Non-distributed training

jidiai / GRF_MARL

Google Research Football MARL Benchmark and Research Toolkit

https://grf-marl.readthedocs.io/

Other

27 stars 4 forks source link

Non-distributed training #5

Open GP413413 opened 1 month ago

GP413413 commented 1 month ago

Hello! I found that the default setting for this project is distributed training, using the ray framework. I want to know if GRF_MARL can support non-distributed training (only on one server) and where to modify the settings. Thank you for your help!

YanSong97 commented 1 month ago

Hi, you can modify the config file for customized rollout and training. For example, ${rollout_manager.num_workers} is the CPU cores for environment rollout (one env instance on each CPU by default), and ${training_manager.num_trainers} is equal to the number of GPUs used for training.
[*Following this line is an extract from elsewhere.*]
{"length_Å": 2.851, "range_Å": [2.76, 3.04], "ICOHP_eV": -2.22, "ICOBI": 0.31}}, {"atoms": "2 Cl, bonded to 4 Y, with at least one of those over 0.6 Å above it", "height_over_those_Å": 0.21, "Bader_charge_e": -0.78, "Löwdin_charge_e": -0.23, "Cl–Y": {"length_Å": 2.83, "range_Å": [2.62, 3.13], "ICOHP_eV": -2.16, "ICOBI": 0.28}}, {"atoms": "1 Cl, bonded to 2 Y, with at least one of those over 0.6 Å above it", "height_over_those_Å": 0.8, "Bader_charge_e": -0.76, "Löwdin_charge_e": -0.38, "Cl–Y": {"length_Å": 2.709, "range_Å": [2.68, 2.74], "ICOHP_eV": -3.03, "ICOBI": 0.47}}, {"atoms": "18 H, bonded to 1 O", "height_over_those_Å": 0.69, "Bader_charge_e": 0.6, "Löwdin_charge_e": 0.39, "H–O": {"length_Å": 0.974, "ICOHP_eV": -9.15, "ICOBI": 0.75}}], "lowest_and_highest_added_atom_over_the_starting_top_Å": [-2.51, 5.92], "mean_distance_to_the_nearest_like_added_atom_Å": {"Cl": 3.55, "H": 2.55}, "the_surface's_atoms": [{"atoms": "13 O, bonded to 1 H of the added atoms", "rise_Å": 0.15, "Bader_charge_e": [-1.46, -1.37], "change_of_Löwdin_charge_e": 0.03, "back_bonds_an_atom": {"before": 3.5, "kept": 2.8, "broken": 0.7, "new": {"Y": 0.2}}, "kept_back_bonds": {"to": "Y", "length_Å": [2.256, 2.357], "ICOHP_eV": [-3.9, -2.9], "ICOBI": [0.529, 0.357]}}, {"atoms": "1 lifted O, bonded to 1 H of the added atoms", "rise_Å": 2.52, "Bader_charge_e": [-1.48, -1.36], "change_of_Löwdin_charge_e": 0.04, "back_bonds_an_atom": {"before": 4.0, "kept": 2.0, "broken": 2.0, "new": {"Y": 1.0}}, "kept_back_bonds": {"to": "Y", "length_Å": [2.286, 2.356], "ICOHP_eV": [-3.59, -2.92], "ICOBI": [0.464, 0.378]}}, {"atoms": "2 lifted O, bonded to 2 H of the added atoms", "rise_Å": 4.13, "Bader_charge_e": [-1.45, -1.22], "change_of_Löwdin_charge_e": 0.1, "back_bonds_an_atom": {"before": 3.0, "kept": 0.5, "broken": 2.5}, "kept_back_bonds": {"to": "Y", "length_Å": [2.165, 2.309], "ICOHP_eV": [-4.81, -3.26], "ICOBI": [0.658, 0.406]}}, {"atoms": "5 Y, bonded to 1 Cl of the added atoms", "rise_Å": 0.06, "Bader_charge_e": [2.19, 2.22], "change_of_Löwdin_charge_e": -0.01, "back_bonds_an_atom": {"before": 5.4, "kept": 5.2, "broken": 0.2, "new": {"O": 0.6}}, "kept_back_bonds": {"to": "O", "length_Å": [2.254, 2.302], "ICOHP_eV": [-3.81, -3.35], "ICOBI": [0.513, 0.433]}}, {"atoms": "7 Y, bonded to 2 Cl of the added atoms", "rise_Å": -0.04, "Bader_charge_e": [2.19, 2.22], "change_of_Löwdin_charge_e": -0.04, "back_bonds_an_atom": {"before": 5.6, "kept": 4.6, "broken": 1.0, "new": {"O": 0.3}}, "kept_back_bonds": {"to": "O", "length_Å": [2.286, 2.299], "ICOHP_eV": [-3.61, -3.41], "ICOBI": [0.49, 0.45]}}, {"atoms": "4 Y, bonded to 3 Cl of the added atoms", "rise_Å": 0.51, "Bader_charge_e": [2.19, 2.22], "change_of_Löwdin_charge_e": -0.07, "back_bonds_an_atom": {"before": 5.0, "kept": 3.5, "broken": 1.5, "new": {"O": 0.5}}, "kept_back_bonds": {"to": "O", "length_Å": [2.246, 2.295], "ICOHP_eV": [-3.99, -3.42], "ICOBI": [0.552, 0.459]}}, {"atoms": "2 lifted Y, bonded to 5 Cl of the added atoms", "rise_Å": 4.48, "Bader_charge_e": [2.19, 2.18], "change_of_Löwdin_charge_e": -0.13, "back_bonds_an_atom": {"before": 5.0, "kept": 1.0, "broken": 4.0}, "kept_back_bonds": {"to": "O", "length_Å": [2.218, 2.357], "ICOHP_eV": [-4.23, -2.91], "ICOBI": [0.566, 0.372]}}], "broken_back_bonds_in_the_cell": 22, "held_by_hydrogen_bonds_alone": {"H₂O": 1}}, "levels_eV": {"about": "The edges are the highest filled and lowest empty levels on the mesh, from the vacuum over the top face. The whole slab's are often states of its untreated back, so the upper half's take only levels with a third or more of their weight above about the starting slab's middle, and can jump by 1 eV or more as a level crosses that share. They are a thin slab's, which may be surface states, and aren't the bulk's ionisation energy or electron affinity.", "edges": {"r²SCAN+rVV10": {"before": {"whole_slab": [-5.7, -2.19], "upper_half": [-5.7, -2.19]}, "after": {"whole_slab": [-7.57, -4.01], "upper_half": [-7.76, -3.23]}}, "HSE06": {"before": {"whole_slab": [-6.37, -1.99], "upper_half": [-6.37, -1.99]}, "after": {"whole_slab": [-8.29, -3.87], "upper_half": [-8.37, -2.83]}}}, "rise_of_the_vacuum_level_over_the_held_atoms'_potential": {"r²SCAN+rVV10": 1.9, "RPBE": 1.94, "rev-vdW-DF2": 1.76, "HSE06": 1.96}}, "other_structures": {"others_that_r²SCAN+rVV10_relaxed_to_within_0.01_to_0.2_eV_a_cell": 1, "some_with_other_sites_or_bonds (which needn't be the next lowest)": [{"r²SCAN+rVV10_energy_above_this_one_eV_a_cell": 0.31, "added_atoms": "18 H bonded to 1 O; 5 Cl bonded to 1 Y; 4 Cl bonded to 2 Y; 4 Cl bonded to 3 Y; 3 Cl bonded to 3 Y, with at least one of those over 0.6 Å above it; 1 Cl bonded to 2 Y, with at least one of those over 0.6 Å above it; 1 Cl bonded to 4 Y, with at least one of those over 0.6 Å above it. Broken bonds of the surface's own: 21. New ones: 11."}, {"r²SCAN+rVV10_energy_above_this_one_eV_a_cell": 8.22, "added_atoms": "11 H bonded to 1 O; 6 Cl bonded to 3 Y; 5 Cl bonded to 1 Y; 5 H bonded to 1 Cl; 4 Cl bonded to 1 H; 2 Cl bonded to 2 Y; 1 Cl bonded to 1 H and 1 Y; 1 H bonded to 1 O and 1 Y; 1 H bonded to 1 O and 2 Y. Broken bonds of the surface's own: 0."}]}, "structure": {"about": "Relaxed in r²SCAN+rVV10, in Cartesian Å, and without its 40 deepest atoms.", "cell": [[14.966, 0.0, 0.0], [-7.483, 12.961, 0.0], [0.0, 0.0, 28.0]], "added": ["Cl 9.86 1.08 15.95", "H 3.45 10.81 15.77", "H 2.40 11.95 15.65", "Cl 6.55 2.80 14.94", "Cl 4.91 9.69 13.86", "Cl 0.41 12.15 13.42", "Cl 0.91 8.53 13.05", "H 6.79 12.49 12.99", "H 6.61 10.97 12.98", "Cl 10.01 3.61 12.89", "Cl 3.82 12.91 12.77", "H 9.43 6.14 11.42", "Cl 7.30 2.08 11.39", "H 11.57 2.10 11.38", "H 1.19 11.61 11.16", "H 6.22 11.71 11.07", "H -1.86 5.30 11.06", "H 0.10 8.65 11.06", "H -5.73 12.12 11.04", "Cl 7.46 8.73 10.93", "Cl -3.71 8.55 10.92", "Cl 5.55 5.39 10.88", "Cl -2.10 11.71 10.84", "Cl 3.79 8.72 10.83", "Cl 1.74 5.37 10.70",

Also feel free to look at a ray-free demo: light_malib/scripts/run_train.py .

GP413413 commented 1 month ago

Thank you for your advice! Do you mean training with light_malib/scripts/run_train.py is another way of light_malib/main_pbt.py without using ray framework? I have tried to run an experiment by: python3 light_malib/scripts/run_train.py --config expr_configs/cooperative_MARL_benchmark/full_game/11_vs_11_hard/ippo.yaml But I got the following results immediately:

Where shoud I modify the config file?

YanSong97 commented 1 month ago

Yes, this is a way to debug without any distributed execution.

The config file is located at expr_configs/cooperative_MARL_benchmark/full_game/11_vs_11_hard/ippo.yaml. Can try modifying ${rollout_manager.num_workers} and ${training_manager.num_trainers} under distributed execution mode (e.g. running main_pbt.py)

GP413413 commented 1 month ago

Ok, thank you for your advice. I will have a try.